12 April 2018. NUS chemists have found a way to manipulate the movement of charges in solid-state molecular junctions to reduce power consumption.

Understanding and controlling the flow of charges at the nanoscale are important to develop new ways of reducing the power consumption in molecular electronic devices. A molecular junction is made of molecules connecting two metallic electrodes together. For a charge to flow across this junction, it usually needs to overcome an activation energy barrier. This requires energy input which can be in the form of heat. The “Marcus theory” describes the science behind this and explains the effect of temperature on the current flow across molecular junctions. At higher temperatures, the charges can cross the energy barrier more easily.

Prof Christian NIJHUIS from the Department of Chemistry, NUS in collaboration with Prof Enrique del BARCO from University of Central Florida have shown experimentally that under certain conditions, charges can “hop” across molecular junctions without needing to cross the activation energy barrier. In this process, the flow of charges becomes independent of temperature changes and the charges flow as though there is no activation energy barrier. This unique operating condition, known as the “inverted Marcus” region, has not been demonstrated experimentally before. The research findings, which allow the bypassing of the activation energy barrier at molecular junctions, provide a potential new way to reduce power consumption in molecular devices.

Prof Nijhuis said, “Our team has shown experimentally the transition from the “Marcus” to the “inverted Marcus” region in a solid-state molecular tunnel junction using a molecular double quantum dot which we developed. This complex molecule can be visualised as two different units, which are coupled together. When a charge is placed on one location of the molecule, the energy levels of the other part of the molecule change, allowing charges to cross the molecular junction without an energy penalty.”

“Our experimental results also fit well with a theoretical model that combines two theories (Landauer and Marcus theories) which describe the mechanisms of charge transport across molecules. We found an approach where additional power to overcome activation barriers is not required for the charge transport across the molecular junction and this reduces power consumption. The research outcomes provide new insights that are important for the design of molecular junctions,” added Prof Nijhuis.

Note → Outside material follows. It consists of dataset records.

At the one-shot HSE06 on r²SCAN+rVV10 orbitals and geometries level, an isolated slab with 5 metal-atom layers built from bulk ferroelectric Pca21 ZrO2 in the (111) orientation (c-axis polarization, NH-for-O substitution on both sides of the slab (4 per side, cell area 46 Å²)) (remark: not checked against measurements; sensitive to the arrangement of H; the k-mesh can miss a band edge) shows an ionisation potential at the positive polar surface of 4.65 eV, an ionization energy of the negative polar surface of 5.92 eV, an electron affinity of the positive polar surface of 0.80 eV, an electron affinity E_vac − E_C on the side with negative bound polarization charge of 2.08 eV and a calculated VBM–CBM gap (counting any surface states) of 3.85 eV. According to one-shot HSE06 on r²SCAN+rVV10 orbitals and geometries, an isolated slab with 8 metal-atom layers built from bulk antipolar Pbca HfO2 in the (100) orientation (clean slab, indexed to a 10.0 × 5.2 × 5.0 Å bulk cell) (remark: not checked against measurements; the k-mesh can miss a band edge) has an ionisation energy I (mean of top and bottom faces) of 8.19 eV, an electron affinity averaged over both surfaces of 2.70 eV and a calculated VBM–CBM gap (counting any surface states) of 5.49 eV. At the one-shot HSE06 on r²SCAN+rVV10 orbitals and geometries level, an isolated slab with 5 metal-atom layers built from bulk ferroelectric Pca21 Hf0.5Zr0.5O2 in the (111) orientation (polar axis: c, ordering: alternate Hf and Zr planes, adsorbate loading per face: 1 HF per 45 Å²) (remark: this method missed its lab check; sensitive to the arrangement of H; the k-mesh can miss a band edge) shows an ionization energy from the bulk VBM at the positive polar surface of 7.88 eV and an IP (bulk VBM, P⁻ surface) of 9.38 eV. At the one-shot HSE06 on r²SCAN+rVV10 orbitals and geometries level, an isolated slab with 6 metal-atom layers built from bulk ferroelectric Pca21 HfO2 in the (001) orientation (1×2 slab, polar c axis, OH⁻ and H⁺ adsorbed on the positive and negative faces respectively (2 each), 2 In-for-Hf substitution and 1 O vacancy, counts per 52 Å² cell, dopants mid-slab) (remark: not checked against measurements; sensitive to the arrangement of H; the k-mesh can miss a band edge) shows an ionisation potential at the positive polar surface of 7.45 eV, an ionization energy of the negative polar surface of 7.82 eV, an electron affinity of the positive polar surface of 2.17 eV, an electron affinity E_vac − E_C on the side with negative bound polarization charge of 2.55 eV and a calculated VBM–CBM gap (counting any surface states) of 5.27 eV. According to one-shot HSE06 on r²SCAN+rVV10 orbitals and geometries, a vacuum-separated HfO2 (-111) slab containing 6 cation layers and constructed from the monoclinic structure (space group P21/c) (clean surfaces, 2 Dy substituting for Hf and 1 O vacancy per 44 Å² cell, dopants in the surface cation layer) (remark: not checked against measurements; the k-mesh can miss a band edge; 4f levels left out) has an ionisation energy at the face closer to the dopants of 6.51 eV, an ionization energy at the surface far from the dopants of 7.60 eV, an E_vac − E_CBM at the surface near the dopants of 1.47 eV, an electron affinity of the far surface of 2.56 eV and a calculated VBM–CBM gap (counting any surface states) of 5.04 eV. According to r²SCAN+rVV10, a freestanding (001)-oriented film of TiO2 in the α-PbO2 structure (Pbcn, 5 cation layers thick) (clean slab, indexed to a 4.5 × 5.5 × 4.9 Å bulk cell) (remark: not checked against measurements; the k-mesh can miss a band edge) has an ionisation energy I (mean of top and bottom faces) of 7.20 eV, an electron affinity averaged over both surfaces of 4.35 eV and a calculated VBM–CBM gap (counting any surface states) of 2.85 eV. According to r²SCAN+rVV10, free-standing wz-AlN(0001) (bulk space group P6_3mc, thickness of 3 cation layers) (2×2 slab, F⁻ on the positive side and H⁺ on the negative side, each at a coverage of 3 per 33 Å²) (remark: the same calculation in HSE06 missed its lab check; sensitive to the arrangement of H; the k-mesh can miss a band edge) has an ionization energy from the bulk VBM at the positive polar surface of 9.24 eV and an IP (bulk VBM, P⁻ surface) of 4.59 eV. At the r²SCAN+rVV10 level, a free-standing GeO2(110) thin film (rutile, P42/mnm, 4 cation layers) ((2×1) surface cell, 2 × (O → NH) substitution per face per 36 Å²) (remark: not checked against measurements; sensitive to the arrangement of H; the k-mesh can miss a band edge) shows an ionisation energy I (mean of top and bottom faces) of 5.86 eV, an electron affinity averaged over both surfaces of 3.65 eV and a calculated VBM–CBM gap (counting any surface states) of 2.21 eV.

First-principles data

formula & symmetry & system & theory & remark & result \\
\hline
AlN & - & As substitutional on Al (AsAl) & r²SCAN & - & shortest As–N bond length, q = 0 1.93 Å; distance of the As atom from the lattice site, charge 0 0.02 Å; shortest As–N bond length, q = -1 1.96 Å; distance of the As atom from the lattice site, charge -1 0.37 Å; shortest As–N bond length, q = -2 2.01 Å; distance of the As atom from the lattice site, charge -2 0.54 Å \\
Al3N4Y & Cm & As substitutional on Al (AsAl), ordered alloy, Wyckoff position 2a, coordinated by 4 N at an average distance of 1.96 Å & HSE & - & shortest As–N bond length, q = +2 1.81 Å; distance of the As atom from the lattice site, charge +2 0.12 Å; shortest As–N bond length, q = 0 1.87 Å; distance of the As atom from the lattice site, charge 0 0.22 Å; shortest As–N bond length, q = -2 2.06 Å; distance of the As atom from the lattice site, charge -2 0.50 Å \\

The figure shows an artist’s impression of molecular junctions where a monolayer of molecules connect the top and bottom electrodes together. Molecular junctions are important active elements for molecular electronics and it is important to understand the physical mechanisms controlling electron transport through them. 

 

Reference

L Yuan; L Wang; AR Garrigues; L Jiang; HV Annadata; M Anguera Antonana; E del Barco*, CA Nijhuis*, “Transition from Direct to Inverted Charge Transport Marcus Regions in Molecular Junctions via Molecular Orbital Gating” NATURE NANTECHNOLOGY DOI: 10.1038/s41565-018-0068-4 Published: 2018.